Powershell ConvertFrom-Json Encoding Special Characters Issue


I have this code in my powershell script and it doesn't do well on the special characters parts.

 $request = 'http://151.80.109.18:8082/vrageremote/v1/session/players'
 $a = Invoke-WebRequest -ContentType "application/json; charset=utf-8" $request |
 ConvertFrom-Json    |
 Select -expand Data |
 Select -expand players |
 Select displayName, factionTag | Out-file "$scriptPath\getFactionTag.txt"

In my output file I only get '????' for any special characters. Does anyone know how I can get it to show special characters in my output file?


Solution

  • Peter Schneider's helpful answer and Nas' helpful answer both address one problem with your approach: You need to:

    • either: access the .Content property on the response object returned by Invoke-WebRequest to get the actual data returned (as a JSON string), which you can then pass to ConvertFrom-Json.

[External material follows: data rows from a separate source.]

Computed values

SevenNet-l3i5 (machine-learned potential) gives SnCu$_2$Ag (R3m, No. 160) a ΔE$_f$ of 0.07 eV/atom.
HSE06@PBE gives GeSi$_2$O$_6$ (C222, No. 21) (+2% [001] uniaxial strain) a calculated energy gap of 6.48 eV.
PBEsol predicts that wurtzite GaN (P63mc) (+3.6% biaxial strain in the (11-20) plane) has a min. optical phonon freq. at Γ (imag. as negative) of 134.7 1/cm.
MACE-MPA-0 (machine-learned potential) gives Nb4VCr2N7 (C2/m) a min. optical phonon freq. at Γ (imag. as negative) of -77.80 1/cm.
MACE-MPA-0 (machine-learned potential) predicts that InKClBr (P4mm, No. 99) ((100) plane strained biaxially by +1%) has an E(ε) − E(0) of 0.653 meV atom⁻¹ and a ⟨σ$_∥$⟩ (tension positive) of 0.322 GPa.
r2SCAN predicts that TaGaC$_2$ (P6$_3$mc, No. 186) (remark: doubtful: it includes the strain energy of another functional's geometry) has a ΔE$_f$ of 0.15 eV/atom.
PBEsol predicts that InScY$_2$N$_4$ (R3m, No. 160) ((11$\bar{2}$0) plane strained biaxially by +1.2%) has an average volume per atom of 13.3 Å3/atom.
PET-OMat-S (machine-learned potential) predicts that Ti$_3$NbSi$_8$ (Pmm2, No. 25) (+1% [100] uniaxial strain) has an average volume per atom of 14.6 Å3/atom.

    • or: use Invoke-RestMethod instead, which returns the data directly and parses it into custom objects, so you can work with these objects directly, without the need for ConvertTo-Json; however, with a character-encoding problem such as in this case this is not an option, because explicit re-encoding of the JSON string is needed - see below.

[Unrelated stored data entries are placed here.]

First-principles data

Crystal  Symmetry  Case  Theory  Remark  Result  observed
Mo₂SSe₂Te  P2₁/m  -  vdW-DF-cx  -  electron effective mass 0.67 m0  -
MoTe4Br  P-1  -  r²SCAN+rVV10  doubtful  electron effective mass 0.44 m0  -
Al₂GaInO₆  R3  -  PBE+D3(BJ)  -  electron effective mass 0.28 m0  -
C₇Hf₃Nb₂Ti₂  Imm2  -0.75% (001) biaxial strain  PBEsol  -  longest C bond length in the first coordination shell 2.291 Å; relative change in the (001) interplanar spacing 0.416 %  -
MgAg2SiS4  P1  -  MACE-MPA-0 (machine-learned potential)  -  atomic volume 22.3 A^3/atom  -
cubic BaTiO3  Pm-3m  +2.4% biaxial strain in the (110) plane, other dimensions held  rigid-ion Morse (force field)  -  strain energy 17.17 meV atom⁻¹; average in-plane stress (tensile positive) 8.435 GPa  -
vacancy-ordered double perovskite Rb2SnBr6  Fm-3m  -  r2SCAN  doubtful  reciprocal of the direction-averaged inverse hole effective mass 1.178 m0  -
anti-K2NiF4-type Bi₂Ca₄O  -  +3% uniaxial deformation along [001]  MACE-MPA-0+D3(BJ) (machine-learned potential)  -  atomic volume 26.6 A^3/atom  -
Sc2GaAlO6  R3  -  MACE-MPA-0 (machine-learned potential)  without LO-TO splitting  ω_max(Γ) 652 1/cm  -
Co₂Fe₂NiPd₃  P2/m  -  EAM (force field)  -  softest optical mode frequency at q = 0 (negative if unstable) 47.07 1/cm  -
Al₂LuO₆Y  P4/mmm  same cell size and shape as LaYAl₂O₆  PBEsol  -  reciprocal of the direction-averaged inverse hole effective mass 0.739 m0  -
HfSi4C5  P3m1  -  HSE06@PBE  -  calculated Eg^dir 1.889 eV  -
ordered Cd₀.₅Hg₀.₅Te  P3m1  ordered, space group P3m1, 50% unlike pairs  PET-MAD-S 1.6 (machine-learned potential)  -  relative energy vs. the P3m1 ordering with 38% heteroatomic pairs 0.449 meV atom⁻¹  -
GeSe  -  sheet  PBEsol  -  ionization potential (IP) 4.29 eV  -
SSeZr  C2/m  -0.75% uniaxial deformation along [010]  GLLB-SC  -  calculated Eg 1.12 eV  SSeZr (P-3m1): band gap 1.46 eV (single crystal, n-type, approximate)
Sr2RuSnO6  P4/mmm  -  MACE-MPA-0 (machine-learned potential)  without LO-TO splitting  ω_max(Γ) 742 1/cm  -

    However, you still have a character-encoding problem, because, in the absence of charset information in the response header, PowerShell interprets the UTF-8-encoded JSON string returned as ISO-8859-1-encoded, in Windows PowerShell as well as in PowerShell (Core) up to v7.3.3, except that v7.0+ defaults to UTF-8 for JSON, specifically.
    v7.4+ will use UTF-8 as the general default, i.e. for all media types.

    There are two possible solutions:

    • Preferably, amend the web service to include charset=utf-8 in the response header's ContenType field.

    • If you can't do that, you must perform your own decoding, based on the raw bytes of the response body, accessible via the .RawContentStream property:

    Here's the implementation of the latter:

    # Note that there's no point in using 
    # -ContentType  "application/json; charset=utf-8" in this case,
    # as -ContentType only applies to data sent *to* the web service.
    $request = 'http://151.80.109.18:8082/vrageremote/v1/session/players'
    $a = Invoke-WebRequest $request
    
    # $a.Content cannot be used, because it contains the *misinterpreted* JSON string,
    # but $a.RawContentStream provides access to the raw bytes,
    # which you can decode into a string with the encoding of choice.
    $jsonCorrected = 
      [Text.Encoding]::UTF8.GetString(
        $a.RawContentStream.ToArray()
      )
    
    # Now process the reinterpreted string.
    $jsonCorrected |
      ConvertFrom-Json    |
      Select -expand Data |
      Select -expand players |
      Select displayName, factionTag | Out-file "$scriptPath\getFactionTag.txt"
    

    Note:

    • This answer provides convenience function ConvertTo-BodyWithEncoding, which wraps the functionality above.